» What to work on:
List the name of every person who is mentioned by name in the text about the game of 24, giving each name once and in its fullest form found there.

-------- Text for analysis

Although it’s a natural and excellent game, I had never paid 24 much thought. That may have been partly because I had a snowflake’s chance in hell of ever beating Ying. A game with her almost invariably consists of four cards being dealt, a nanosecond later Ying calling out “Got it!”, and then four more cards being dealt, and so on. It wears thin.

I became more interested in 24 when I read about the game in Alexandre Borovik and Tony Gardiner’s Essence of Mathematics.4 I then became much more interested in 24 and its origins after Ying introduced the game to our daughters’ primary school’s Maths Club. The game has really taken off, with both strong and less strong students eagerly taking part.

The attractiveness and value of the game is self-evident but also, in an email reply to me, Tony Gardiner wrote an excellent, considered reflection on the game. I’m hoping Tony will post some version of that reflection as a comment or will permit me to post it as an addendum. (20/09/23 Tony’s thoughts are now added as an Addendum, below.)

The history of the game is less clear but also very interesting, at least to me. Ying first played the game with her best friend in the late 80s, when they were upper primary students. Her friend in turn was introduced to the game by their uncles and grandfather in the early 80s. From Ying’s hunting, it seems possible that the game was first popularised in a 1979 Chinese book, Interesting Mathematics.

Compiled by a team led by two mathematics teachers, Interesting Mathematics is an excellent collection of puzzles and games and challenges. It was a very successful book, selling over a million copies. The game of 24 appears as the sixth puzzle:

 

And finally, to end, scroll the document below for Tony Gardiner’s challenge, a sequence of 24 puzzles, seven in total. Please avoid providing solutions in the comments, so as not to spoil the challenge for others. You may however, indicate how long it took you and/or how many of the seven puzzles you were able to solve. Good luck!

----------------
-------- Provided material

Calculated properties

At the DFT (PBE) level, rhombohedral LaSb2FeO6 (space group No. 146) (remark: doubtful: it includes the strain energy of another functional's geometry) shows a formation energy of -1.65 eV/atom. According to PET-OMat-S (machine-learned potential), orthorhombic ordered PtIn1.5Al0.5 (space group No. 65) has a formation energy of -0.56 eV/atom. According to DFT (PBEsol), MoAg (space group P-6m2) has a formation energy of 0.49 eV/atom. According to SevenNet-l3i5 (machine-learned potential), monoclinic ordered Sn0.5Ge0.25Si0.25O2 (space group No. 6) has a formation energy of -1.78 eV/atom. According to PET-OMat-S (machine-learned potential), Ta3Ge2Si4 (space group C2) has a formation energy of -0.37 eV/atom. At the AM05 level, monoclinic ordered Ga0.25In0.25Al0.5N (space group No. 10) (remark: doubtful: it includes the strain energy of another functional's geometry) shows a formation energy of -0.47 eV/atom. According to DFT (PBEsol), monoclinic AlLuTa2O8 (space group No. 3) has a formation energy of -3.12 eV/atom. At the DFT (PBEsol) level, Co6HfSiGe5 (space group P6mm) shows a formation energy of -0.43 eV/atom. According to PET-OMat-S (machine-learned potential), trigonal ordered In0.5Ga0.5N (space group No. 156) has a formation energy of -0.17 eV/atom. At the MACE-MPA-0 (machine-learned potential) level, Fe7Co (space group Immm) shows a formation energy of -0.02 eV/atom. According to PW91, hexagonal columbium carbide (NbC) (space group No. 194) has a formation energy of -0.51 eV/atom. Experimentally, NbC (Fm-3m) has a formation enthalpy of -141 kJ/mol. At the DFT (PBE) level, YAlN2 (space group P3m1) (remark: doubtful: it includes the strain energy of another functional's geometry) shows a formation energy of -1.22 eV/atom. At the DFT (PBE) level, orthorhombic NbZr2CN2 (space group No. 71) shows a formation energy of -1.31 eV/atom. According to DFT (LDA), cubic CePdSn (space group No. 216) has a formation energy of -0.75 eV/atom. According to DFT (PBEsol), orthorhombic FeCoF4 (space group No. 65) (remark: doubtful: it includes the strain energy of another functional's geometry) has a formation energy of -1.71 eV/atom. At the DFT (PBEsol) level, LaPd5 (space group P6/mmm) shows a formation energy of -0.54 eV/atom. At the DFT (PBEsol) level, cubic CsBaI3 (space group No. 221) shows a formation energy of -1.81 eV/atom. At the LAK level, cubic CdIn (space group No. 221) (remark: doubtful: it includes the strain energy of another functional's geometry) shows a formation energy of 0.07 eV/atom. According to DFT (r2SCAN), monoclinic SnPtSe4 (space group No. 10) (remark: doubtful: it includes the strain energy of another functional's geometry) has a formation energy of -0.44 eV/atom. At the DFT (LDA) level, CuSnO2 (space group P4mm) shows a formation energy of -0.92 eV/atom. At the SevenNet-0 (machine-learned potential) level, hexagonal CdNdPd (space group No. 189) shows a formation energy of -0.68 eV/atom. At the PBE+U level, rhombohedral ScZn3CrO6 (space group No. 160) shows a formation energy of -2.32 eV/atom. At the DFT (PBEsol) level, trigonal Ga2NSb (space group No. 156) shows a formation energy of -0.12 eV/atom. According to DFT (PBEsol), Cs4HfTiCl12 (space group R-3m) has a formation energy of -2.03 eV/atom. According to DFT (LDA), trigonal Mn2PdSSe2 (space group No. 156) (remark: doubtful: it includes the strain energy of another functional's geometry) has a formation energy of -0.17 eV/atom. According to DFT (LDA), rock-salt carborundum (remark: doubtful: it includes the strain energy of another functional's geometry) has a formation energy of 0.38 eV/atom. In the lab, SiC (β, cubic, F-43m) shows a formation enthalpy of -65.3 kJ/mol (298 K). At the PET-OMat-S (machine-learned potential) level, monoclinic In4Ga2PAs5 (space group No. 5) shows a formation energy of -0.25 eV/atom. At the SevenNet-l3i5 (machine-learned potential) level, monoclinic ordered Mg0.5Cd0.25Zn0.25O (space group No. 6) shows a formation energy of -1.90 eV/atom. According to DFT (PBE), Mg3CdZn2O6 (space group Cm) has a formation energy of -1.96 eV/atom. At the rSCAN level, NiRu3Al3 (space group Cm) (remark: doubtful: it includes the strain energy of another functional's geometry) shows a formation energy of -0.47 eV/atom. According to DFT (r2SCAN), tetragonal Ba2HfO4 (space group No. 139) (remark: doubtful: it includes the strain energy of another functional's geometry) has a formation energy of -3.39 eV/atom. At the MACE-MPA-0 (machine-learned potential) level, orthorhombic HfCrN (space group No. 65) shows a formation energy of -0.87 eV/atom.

----------------
-------- Provided material

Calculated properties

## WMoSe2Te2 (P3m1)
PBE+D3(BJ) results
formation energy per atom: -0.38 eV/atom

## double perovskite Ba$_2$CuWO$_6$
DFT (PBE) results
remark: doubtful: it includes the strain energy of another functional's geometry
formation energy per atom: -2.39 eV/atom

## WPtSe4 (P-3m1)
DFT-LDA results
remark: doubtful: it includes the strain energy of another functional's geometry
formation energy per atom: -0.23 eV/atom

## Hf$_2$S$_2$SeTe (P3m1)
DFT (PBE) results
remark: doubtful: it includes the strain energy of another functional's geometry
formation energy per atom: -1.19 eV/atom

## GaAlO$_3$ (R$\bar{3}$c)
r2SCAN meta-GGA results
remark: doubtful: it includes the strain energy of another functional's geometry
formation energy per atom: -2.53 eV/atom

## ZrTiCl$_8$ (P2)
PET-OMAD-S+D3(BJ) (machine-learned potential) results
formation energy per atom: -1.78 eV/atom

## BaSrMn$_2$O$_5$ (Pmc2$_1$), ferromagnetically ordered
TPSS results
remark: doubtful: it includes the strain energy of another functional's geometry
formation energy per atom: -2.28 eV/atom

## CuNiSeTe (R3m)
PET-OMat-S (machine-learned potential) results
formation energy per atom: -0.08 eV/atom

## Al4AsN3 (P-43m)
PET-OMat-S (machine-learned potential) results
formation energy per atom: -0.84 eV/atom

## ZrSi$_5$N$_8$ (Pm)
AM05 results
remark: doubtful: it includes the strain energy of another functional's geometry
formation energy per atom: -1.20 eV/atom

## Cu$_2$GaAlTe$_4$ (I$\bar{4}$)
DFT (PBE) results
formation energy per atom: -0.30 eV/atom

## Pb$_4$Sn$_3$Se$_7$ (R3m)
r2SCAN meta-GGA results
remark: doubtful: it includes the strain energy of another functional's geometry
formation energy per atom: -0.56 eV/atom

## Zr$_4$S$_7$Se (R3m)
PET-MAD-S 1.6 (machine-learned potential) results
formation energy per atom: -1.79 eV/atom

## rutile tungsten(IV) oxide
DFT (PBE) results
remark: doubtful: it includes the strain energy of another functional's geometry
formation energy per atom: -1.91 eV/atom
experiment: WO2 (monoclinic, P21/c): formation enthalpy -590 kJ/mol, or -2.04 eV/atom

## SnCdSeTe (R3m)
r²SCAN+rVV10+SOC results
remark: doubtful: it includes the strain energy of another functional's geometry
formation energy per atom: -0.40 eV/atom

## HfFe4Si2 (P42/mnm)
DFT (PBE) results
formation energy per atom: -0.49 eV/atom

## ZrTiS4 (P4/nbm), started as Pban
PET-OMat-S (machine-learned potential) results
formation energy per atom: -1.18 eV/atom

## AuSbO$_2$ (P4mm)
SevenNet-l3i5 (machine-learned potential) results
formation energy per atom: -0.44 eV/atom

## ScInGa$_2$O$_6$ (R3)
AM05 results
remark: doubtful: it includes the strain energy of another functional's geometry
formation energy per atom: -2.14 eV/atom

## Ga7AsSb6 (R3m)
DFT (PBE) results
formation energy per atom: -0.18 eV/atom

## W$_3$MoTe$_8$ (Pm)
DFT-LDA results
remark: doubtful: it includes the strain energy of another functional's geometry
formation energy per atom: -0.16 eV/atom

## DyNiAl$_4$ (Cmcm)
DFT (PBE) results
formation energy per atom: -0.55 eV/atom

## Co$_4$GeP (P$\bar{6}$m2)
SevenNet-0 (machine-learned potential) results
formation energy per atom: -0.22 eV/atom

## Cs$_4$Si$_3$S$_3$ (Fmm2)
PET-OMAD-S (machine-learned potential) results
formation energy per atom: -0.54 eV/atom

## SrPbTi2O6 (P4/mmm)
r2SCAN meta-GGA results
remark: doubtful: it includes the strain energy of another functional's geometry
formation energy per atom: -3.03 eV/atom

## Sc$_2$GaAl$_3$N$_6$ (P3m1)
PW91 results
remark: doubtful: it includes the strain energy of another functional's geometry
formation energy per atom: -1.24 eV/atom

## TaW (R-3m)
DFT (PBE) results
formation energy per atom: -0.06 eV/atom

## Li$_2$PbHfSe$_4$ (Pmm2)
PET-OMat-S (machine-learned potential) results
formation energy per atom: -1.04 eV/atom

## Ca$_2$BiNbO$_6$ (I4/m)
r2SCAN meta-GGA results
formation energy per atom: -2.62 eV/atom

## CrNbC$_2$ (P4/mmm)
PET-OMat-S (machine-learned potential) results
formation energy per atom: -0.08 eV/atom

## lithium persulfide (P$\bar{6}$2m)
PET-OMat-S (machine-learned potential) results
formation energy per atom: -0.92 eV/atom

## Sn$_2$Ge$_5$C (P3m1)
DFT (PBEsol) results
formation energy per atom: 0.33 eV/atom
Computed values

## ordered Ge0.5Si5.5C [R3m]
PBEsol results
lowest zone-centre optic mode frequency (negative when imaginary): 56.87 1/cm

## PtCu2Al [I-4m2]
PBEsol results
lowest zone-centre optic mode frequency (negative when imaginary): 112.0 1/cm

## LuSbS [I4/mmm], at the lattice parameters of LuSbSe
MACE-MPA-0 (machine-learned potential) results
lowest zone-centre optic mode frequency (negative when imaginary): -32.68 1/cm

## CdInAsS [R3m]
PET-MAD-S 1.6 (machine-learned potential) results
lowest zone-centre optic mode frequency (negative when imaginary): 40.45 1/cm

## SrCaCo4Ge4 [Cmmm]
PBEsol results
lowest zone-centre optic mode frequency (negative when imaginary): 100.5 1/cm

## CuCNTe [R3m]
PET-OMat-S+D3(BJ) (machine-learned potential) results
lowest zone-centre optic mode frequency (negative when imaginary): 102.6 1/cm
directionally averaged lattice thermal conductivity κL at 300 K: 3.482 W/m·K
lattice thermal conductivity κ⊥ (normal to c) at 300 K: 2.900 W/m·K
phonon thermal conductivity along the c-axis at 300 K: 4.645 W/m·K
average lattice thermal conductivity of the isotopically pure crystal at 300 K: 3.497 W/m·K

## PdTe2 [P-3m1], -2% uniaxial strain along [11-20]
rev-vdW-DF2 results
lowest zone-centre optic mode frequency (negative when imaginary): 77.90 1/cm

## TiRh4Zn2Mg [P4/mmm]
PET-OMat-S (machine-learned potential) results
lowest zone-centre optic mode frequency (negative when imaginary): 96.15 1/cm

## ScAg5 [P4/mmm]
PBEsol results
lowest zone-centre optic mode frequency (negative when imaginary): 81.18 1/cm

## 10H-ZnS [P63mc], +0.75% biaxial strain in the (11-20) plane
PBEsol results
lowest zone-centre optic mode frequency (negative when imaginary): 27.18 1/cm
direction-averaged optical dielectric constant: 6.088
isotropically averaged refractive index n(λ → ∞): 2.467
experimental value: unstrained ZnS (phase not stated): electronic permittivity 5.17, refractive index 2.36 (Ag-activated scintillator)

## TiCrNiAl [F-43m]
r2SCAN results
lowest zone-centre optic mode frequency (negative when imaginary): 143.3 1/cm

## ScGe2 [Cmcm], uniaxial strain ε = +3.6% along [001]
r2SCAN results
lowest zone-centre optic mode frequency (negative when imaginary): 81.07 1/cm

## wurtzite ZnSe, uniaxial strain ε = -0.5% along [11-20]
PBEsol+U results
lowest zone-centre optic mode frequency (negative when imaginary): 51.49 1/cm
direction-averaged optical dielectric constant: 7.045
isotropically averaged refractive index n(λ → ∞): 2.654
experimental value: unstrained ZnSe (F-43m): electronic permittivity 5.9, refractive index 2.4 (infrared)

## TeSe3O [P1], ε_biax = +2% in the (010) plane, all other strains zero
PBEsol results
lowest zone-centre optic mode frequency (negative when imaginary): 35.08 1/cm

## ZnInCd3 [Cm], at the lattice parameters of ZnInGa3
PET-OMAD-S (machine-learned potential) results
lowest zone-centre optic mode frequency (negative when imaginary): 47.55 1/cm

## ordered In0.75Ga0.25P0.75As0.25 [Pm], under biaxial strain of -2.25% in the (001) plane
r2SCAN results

----------------
-------- Provided material

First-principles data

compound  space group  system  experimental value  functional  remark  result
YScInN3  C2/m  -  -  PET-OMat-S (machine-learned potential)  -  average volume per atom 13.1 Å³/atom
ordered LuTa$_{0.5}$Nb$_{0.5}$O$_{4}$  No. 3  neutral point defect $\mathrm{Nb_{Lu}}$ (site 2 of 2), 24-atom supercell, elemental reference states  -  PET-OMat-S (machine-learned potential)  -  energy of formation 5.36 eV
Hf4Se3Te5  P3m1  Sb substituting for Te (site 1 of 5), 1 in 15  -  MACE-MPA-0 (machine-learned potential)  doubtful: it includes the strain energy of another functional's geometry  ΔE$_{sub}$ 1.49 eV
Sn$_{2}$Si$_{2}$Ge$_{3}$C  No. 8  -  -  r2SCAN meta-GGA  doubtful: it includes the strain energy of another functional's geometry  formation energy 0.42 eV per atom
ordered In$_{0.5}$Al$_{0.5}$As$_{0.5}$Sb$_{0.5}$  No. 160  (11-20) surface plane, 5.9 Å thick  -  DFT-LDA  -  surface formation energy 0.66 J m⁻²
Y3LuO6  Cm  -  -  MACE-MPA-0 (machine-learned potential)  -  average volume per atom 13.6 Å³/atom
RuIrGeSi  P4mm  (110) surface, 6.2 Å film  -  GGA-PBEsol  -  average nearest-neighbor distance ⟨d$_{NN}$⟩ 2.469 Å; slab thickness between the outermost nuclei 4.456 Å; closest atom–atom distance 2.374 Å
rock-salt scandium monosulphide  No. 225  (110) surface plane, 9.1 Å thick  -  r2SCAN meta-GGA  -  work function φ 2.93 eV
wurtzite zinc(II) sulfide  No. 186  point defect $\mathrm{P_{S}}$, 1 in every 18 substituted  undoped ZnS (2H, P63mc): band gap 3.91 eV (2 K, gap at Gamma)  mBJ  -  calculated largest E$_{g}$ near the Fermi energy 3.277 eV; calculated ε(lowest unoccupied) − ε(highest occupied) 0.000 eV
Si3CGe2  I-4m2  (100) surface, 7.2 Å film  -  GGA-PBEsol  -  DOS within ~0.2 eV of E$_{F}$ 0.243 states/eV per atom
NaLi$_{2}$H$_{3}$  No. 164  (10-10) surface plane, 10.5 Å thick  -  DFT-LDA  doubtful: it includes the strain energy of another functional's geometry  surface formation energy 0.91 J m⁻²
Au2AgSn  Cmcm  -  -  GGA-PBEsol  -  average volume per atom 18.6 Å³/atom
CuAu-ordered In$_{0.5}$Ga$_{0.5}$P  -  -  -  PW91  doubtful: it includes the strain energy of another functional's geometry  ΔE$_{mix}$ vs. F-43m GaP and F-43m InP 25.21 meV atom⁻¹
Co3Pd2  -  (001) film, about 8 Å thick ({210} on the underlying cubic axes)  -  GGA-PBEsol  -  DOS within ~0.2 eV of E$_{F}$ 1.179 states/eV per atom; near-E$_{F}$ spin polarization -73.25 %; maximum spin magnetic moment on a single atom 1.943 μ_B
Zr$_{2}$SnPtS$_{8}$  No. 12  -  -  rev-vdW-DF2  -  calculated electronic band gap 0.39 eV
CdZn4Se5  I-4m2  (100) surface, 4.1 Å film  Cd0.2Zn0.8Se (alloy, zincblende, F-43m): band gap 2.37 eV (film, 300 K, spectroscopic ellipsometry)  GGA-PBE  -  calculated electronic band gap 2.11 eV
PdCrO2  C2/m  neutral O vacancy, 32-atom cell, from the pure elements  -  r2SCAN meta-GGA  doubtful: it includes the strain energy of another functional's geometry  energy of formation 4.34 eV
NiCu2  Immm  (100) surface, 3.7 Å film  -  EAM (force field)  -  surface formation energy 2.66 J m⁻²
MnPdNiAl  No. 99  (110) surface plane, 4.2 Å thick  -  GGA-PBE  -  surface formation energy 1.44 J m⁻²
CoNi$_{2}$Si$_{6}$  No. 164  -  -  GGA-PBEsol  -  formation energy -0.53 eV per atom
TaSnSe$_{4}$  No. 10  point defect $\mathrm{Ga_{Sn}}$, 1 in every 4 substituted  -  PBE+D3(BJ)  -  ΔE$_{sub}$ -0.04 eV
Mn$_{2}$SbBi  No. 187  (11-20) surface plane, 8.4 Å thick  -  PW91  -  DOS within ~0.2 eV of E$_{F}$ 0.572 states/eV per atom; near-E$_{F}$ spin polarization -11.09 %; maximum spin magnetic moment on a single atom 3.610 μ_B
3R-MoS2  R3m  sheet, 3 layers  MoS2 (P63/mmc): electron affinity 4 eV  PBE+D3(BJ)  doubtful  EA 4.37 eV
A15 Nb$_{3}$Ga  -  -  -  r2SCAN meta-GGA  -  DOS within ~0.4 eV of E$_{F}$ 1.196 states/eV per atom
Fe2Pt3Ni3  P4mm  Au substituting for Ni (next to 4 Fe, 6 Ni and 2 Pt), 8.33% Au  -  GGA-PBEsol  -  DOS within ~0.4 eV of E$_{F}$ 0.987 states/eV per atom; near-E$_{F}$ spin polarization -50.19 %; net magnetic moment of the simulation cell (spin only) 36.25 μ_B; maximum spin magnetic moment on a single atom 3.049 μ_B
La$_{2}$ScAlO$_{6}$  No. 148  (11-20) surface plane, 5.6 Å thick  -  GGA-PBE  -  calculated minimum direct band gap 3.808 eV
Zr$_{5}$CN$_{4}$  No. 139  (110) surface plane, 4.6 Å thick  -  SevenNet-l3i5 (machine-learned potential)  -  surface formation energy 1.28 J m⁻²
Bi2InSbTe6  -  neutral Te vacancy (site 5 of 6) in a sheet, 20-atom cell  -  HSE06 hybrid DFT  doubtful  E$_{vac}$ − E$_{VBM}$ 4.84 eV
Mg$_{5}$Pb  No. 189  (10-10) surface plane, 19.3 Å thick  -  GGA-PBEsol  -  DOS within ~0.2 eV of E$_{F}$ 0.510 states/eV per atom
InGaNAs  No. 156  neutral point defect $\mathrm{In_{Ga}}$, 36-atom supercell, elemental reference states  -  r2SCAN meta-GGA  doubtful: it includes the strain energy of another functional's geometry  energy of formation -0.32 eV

----------------

» Response to the exercise:
Ying, Alexandre Borovik, Tony Gardiner